Rapid and reliable assessment of methane impacts on climate

摘要

It is clear that the most effective way to limit global temperature rise and associated impacts is to reduce human emissions of greenhouse gases, including methane. However, quantification of the climate benefits of mitigation options are complicated by the contrast in the timescales at which short-lived climate pollutants, such as methane, persist in the atmosphere compared to carbon dioxide. Whereas simple metrics fail to capture the differential impacts across all timescales, sophisticated climate models that can address these temporal dynamics are often inaccessible, time-intensive, require special infrastructure, and include high unforced interannual variability that makes it difficult to analyse small changes in forcings.
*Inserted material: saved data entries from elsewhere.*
First-principles data

Compound  Symmetry  Theory  Result
SrLaLiSSe₂  Cmcm  PBEsol  mean atomic volume 25.0 Å3/atom
HgSc₂Se₂Te₂  C2  r2SCAN+D3(BJ)  calculated band-gap energy 1.25 eV
CsLaO2  R3m  LDA  effective mass of electrons 0.56 m₀
Ge₂BO₃Br  P321  PBEsol  mean atomic volume 16.4 Å3/atom
WMoGeSi3  Amm2  HSE06  calculated band-gap energy 0.00 eV
TiNi₅Al₄  P4/mmm  r2SCAN  ΔH_f -0.62 eV per atom
ZrVGa  P4/nmm  OFR2  electronic density of states near the Fermi level (within about 0.2 eV) 0.894 states/eV per atom
ScCoAl₅  P4/mmm  PBEsol  B_0 106 GPa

thallium silver hydride (Tl3AgH4) [Imm2]; PET-OMat-S (machine-learned potential); atomic volume: 18.5 A^3/atom
rhombohedral BaTiO3; LAK; atomic volume: 13.3 A^3/atom [experiment: volume 12.83 Å³/atom (diffraction)]
C8H6N2O2Te4 [P-1]; r2SCAN+D3(BJ); atomic volume: 14.6 A^3/atom
hafnium cobalt germanide (HfCoGe) [Pnma], +2.4% equibiaxial strain in (001); MACE-MPA-0 (machine-learned potential); atomic volume: 15.7 A^3/atom
Ca3GeO5 [P-43m]; rigid-ion Morse (force field); atomic volume: 14.8 A^3/atom
PbSn2HgTe4 [P2/m]; PBEsol; atomic volume: 30.6 A^3/atom
tungsten selenide (WSe2) [P21/m]; r2SCAN+D3(BJ); atomic volume: 21.6 A^3/atom [experiment: WSe2 (P63/mmc): volume 20.26 Å³/atom (diffraction)]
Sn3Ge12Pb [P3m1]; optPBE-vdW; atomic volume: 27.6 A^3/atom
DFT results

According to DFT-LDA, cubic K$_{3}$LiF$_{4}$ (Pm-3m) (remark: doubtful: the cell and its end members may not have kept one structure) has an energy relative to the composition-weighted average of LiF and KF in their Fm-3m forms of 173.7 meV atom⁻¹. According to DFT-LDA, rock-salt BaSe has a polycrystalline Poisson's ratio ν (Hill average) of 0.269, a longitudinal acoustic velocity (polycrystalline average) of 3.824 km s⁻¹, a polycrystalline transverse sound velocity of 2.151 km s⁻¹ and a Debye characteristic temperature from elastic data of 219.5 K.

Crystal, Space group, System, Method, Remark, Lowest q = 0 optical phonon frequency ν_opt (minus sign if imaginary) [cm⁻¹]
trigonal N6S2TeTi6, P-31m, -, DFT-HSE06, -, -168.9
orthorhombic CoNbNi, Cmcm, -, DFT-PBEsol, -, 121.2
monoclinic Al2AsBa4Ge2P, Pm, -, MACE-MPA-0 (machine-learned potential), doubtful: it relaxed to a cell whose proportions differ from the given one's by over 8%, 36.47
monoclinic C6H8N2O2, P21/c, -, r2SCAN+D3(BJ), -, 48.69
monoclinic BaS6, C2/c, -, MACE-MPA-0 (machine-learned potential), -, 38.32
orthorhombic AsCdNSi, I212121, -, DFT-PBEsol, -, -44.94
trigonal Al2GaP3, P3m1, +1.6% uniaxial strain parallel to [0001], GFN1-xTB (tight binding), -, 74.78
tetragonal BiGaHf2Pd2, P-4m2, -, PET-OMat-S+D3(BJ) (machine-learned potential), -, 91.05
tetragonal MgRu2Ta, P4/mmm, -, SevenNet-0 (machine-learned potential), -, 77.32
monoclinic AuCdS2Tl, P2/c, -, DFT-PBEsol, -, 28.15
In2O, -, ultrathin sheet, DFT-r2SCAN, -, 44.56
orthorhombic Ni4Si4Y3, Immm, -, DFT-PBEsol, -, 101.0
hexagonal EuPd5, P6/mmm, -, PET-OMat-S (machine-learned potential), -, 43.13
tetragonal C2Mn2Y, I4/mmm, -, MACE-MPA-0 (machine-learned potential), -, 101.1
monoclinic BiLuO7Si2, C2, -, MACE-MPA-0 (machine-learned potential), -, 66.66
monoclinic CMn2P2Sr2, C2/m, -, PET-OMat-S (machine-learned potential), -, 102.3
Computed values

Ga3AuSc2(11-20) surface (No. 156), 8.6 Å thick layer | r2SCAN meta-GGA | D(E) averaged from about 0.2 eV below to about 0.2 eV above EF 0.598 states/eV per atom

compound	case	method	remark	quadrupole coupling C_Q of ¹⁷O [MHz]
low-density a-InGaZnO4 model with ρ = 5.24 g·cm⁻³	O atom (bonded to 2 Ga and 1 Zn at 1.84 to 1.95 Å), quenched structure 3, no defects	r2SCAN with semicore states	such values missed their lab check; a learned potential made the glass	5.53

Simulation summary

am-InGaZnO4, Zn atom (neighbours O at 1.94, 2.08 and 2.10 Å; H at 1.60 Å; nearest metal In at 2.88 Å; 1.6 Å from the defect) at interstitial H (charge -1; as H on metal; nearest metals Zn at 1.6 Å, In at 2.0 Å, Zn at 2.5 Å, Zn at 2.5 Å and Ga at 3.0 Å) by LAK on r²SCAN geometries (remark: such values missed their lab check; a learned potential made the glass; usually not the lowest form at this charge; the sign means little, as η is near 1) -> quadrupole coupling C_Q of ⁶⁷Zn -35.9 MHz, field-gradient asymmetry η 0.98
First-principles data

r²SCAN+U predicts that Co2FeSnO6 in R3 (at 600 K) has a phonon frequency below which 50% of the heat is carried of 74 1/cm and a phonon frequency below which 90% of the heat is carried of 178 1/cm.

On the other hand, reduced-complexity climate models that use basic knowledge from observations and complex Earth system models offer an ideal compromise in that they provide quick, reliable insights into climate responses, with only limited computational infrastructure needed. They are particularly useful for simulating the response to forcings of small changes in different climate pollutants, due to the absence of internal variability. In this paper, we build on previous evaluations of the freely available and easy-to-run reduced-complexity climate model MAGICC by comparing temperature responses to historical methane emissions to those from a more complex coupled global chemistry–climate model, GFDL-CM3. While we find that the overall forcings and temperature responses are comparable between the two models, the prominent role of unforced variability in CM3 demonstrates how sophisticated models are potentially inappropriate tools for small forcing scenarios. On the other hand, we find that MAGICC can easily and rapidly provide robust data on climate responses to changes in methane emissions with clear signals unfettered by variability. We are therefore able to build confidence in using reduced-complexity climate models such as MAGICC for purposes of understanding the climate implications of methane mitigation.